Smalltalk › Usenets › Dolphin Smalltalk

Learning algorythms

_‹ Previous Topic Next Topic _›

Classic

List

Threaded

3 messages Options

Günther Schmidt

Learning algorythms

Hi,

I need to create a parser that can identify keywords by training it.

I have records of books (from a catalog system), and they've got keyword
fields that contain 1-, 2- and 3-word keywords like:

'4th century history Europe revolutinary history of Germany feminist
movement'

The keywords in the record above should then be:

'4th century history'
'Europe'
'revolutionary history of Germany'
'feminist movement'

The keywords are only separated by whitespace, not even commas.
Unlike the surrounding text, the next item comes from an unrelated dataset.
PBEsol gives NbRuCuAl (space group Pmmm) a density of states within about 0.2 eV of the Fermi level of 0.512 states/eV per atom and a mean Fermi velocity of 5.127 10⁵ m/s. Stillinger-Weber (force field) predicts that Cd₃Hg₃Zn₂Se₈ (cadmium mercury zinc selenide) (space group No. 35) (ε_biax = +2.4% in the (001) plane) has a volume of 27 Å³/atom. PET-OMat-S (machine-learned potential) predicts that Ga2B3N3P2 (space group Cm) has a volume of 10 Å³/atom. SevenNet-0 (machine-learned potential) predicts that Ba₂HfRuO₆ (barium hafnium ruthenium oxide) (space group No. 123) (ε_biax = +0.8% in the (001) plane) (remark: not the ground state) has an energy relative to the unstrained cell of 1.549 meV/atom and a mean in-plane stress, positive in tension of 2.167 GPa. PET-OMat-S (machine-learned potential) predicts that Ga₅AlP₄As₂ (space group No. 156) has a volume of 22 Å³/atom. rev-vdW-DF2 gives Ge₂BiSbTe₅ (space group No. 160) (ε_biax = +0.8% in the (0001) plane) a volume of 31 Å³/atom. PBEsol predicts that rutile TiO₂ (space group No. 136) has a volume of 10 Å³/atom. As measured, TiO2 (P42/mnm) has a volume of 10.41 Å³/atom (diffraction). GW (G0W0@PBE) gives Cu₂O (copper oxide) (space group No. 224) a calculated smallest direct gap of 0.787 eV. Experiment gives it a band gap of 2.1 eV (298 K). MACE-MPA-0 (machine-learned potential) gives InAl₃SbAs₃ (space group No. 160) an elastic constant C44 of 21.70 GPa, a Poisson's ratio (Hill average) of 0.321, a Vickers hardness (empirical estimate) of 3.739 GPa, a longitudinal speed of sound in a polycrystal of 4.664 km/s, a transverse speed of sound in a polycrystal of 2.396 km/s and an elastic Debye temperature of 269.4 K. MACE-MPA-0 (machine-learned potential) predicts that intermetallic CoNi₇Al₈ (space group No. 47) has an energy of formation of -0.7 eV/atom. PET-OMat-S (machine-learned potential) gives BaSrZr₂O₆ (barium strontium zirconium oxide) (space group No. 225) an energy relative to the Amm2 order of 3.366 meV/atom. AM05 gives SnGeSi2O8 (space group Imm2) (+1.5% uniaxial strain along [010]) a calculated band gap of 2.5 eV.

So I'd
have to initially train the parser until it is capabel of identifying
more and more keywords by itself without having to ask me.

Any ideas folks?

Günther

Chris Uppal-3

Re: Learning algorythms

Günther Schmidt wrote:

> I have records of books (from a catalog system), and they've got keyword
> fields that contain 1-, 2- and 3-word keywords like:
>
> '4th century history Europe revolutinary history of Germany feminist
> movement'
>
> The keywords in the record above should then be:
>
> '4th century history'
> 'Europe'
> 'revolutionary history of Germany'
> 'feminist movement'

One idea would be to measure how strongly associated word pairs were, e.g. if
'feminist' is usually followed by 'history' then that's part of a multi-word
keyword, whereas 'feminist' is rarely followed by 'giraffe', so those are not
part of the same keyword.

Then the parsing would be:
get next word
does it "usually" follow the previous word (> some threshold) ?
ifTrue: still in same keyword sequence
ifFalse: finish previous sequence and start new one

The hardest part would be to find a suitable threshold. I suspect that if you
want to be formal about it then you'll have to get into (Bayesian?) statistics,
but I'd hope[*] that's not necessary.

([*] because I /loath/ stats, and am very bad at it ;-)

-- chris

Simple implementation -- untested:

follows := LookupTable new.
records do:
[:record || words |
words := record subStrings.
all addAll: words.
1 to: words size-1 do:
[:i || pair count |
pair := Array with: (words at: i) with: (words at: i+1)
count := follows at: pair ifAbsentPut: [0].
follows at: pair put: count+1]].

Janos Kazsoki

Re: Learning algorythms

In reply to this post by Günther Schmidt

Günther,

yes, one approach could be similar to the "animal game" in the
Tutorials, where you build a "knowledge base", bacically a decision
tree, and you insert in each turn the new keywords.

The other one is much more complicated it involves nearly all areas of
AI, like machine learning, data mining, Bayes nets, semantic nets,
natural language processing, perhaps fuzzy, rule based expert systems
and so on, and so on..

I hope this helps,
Janos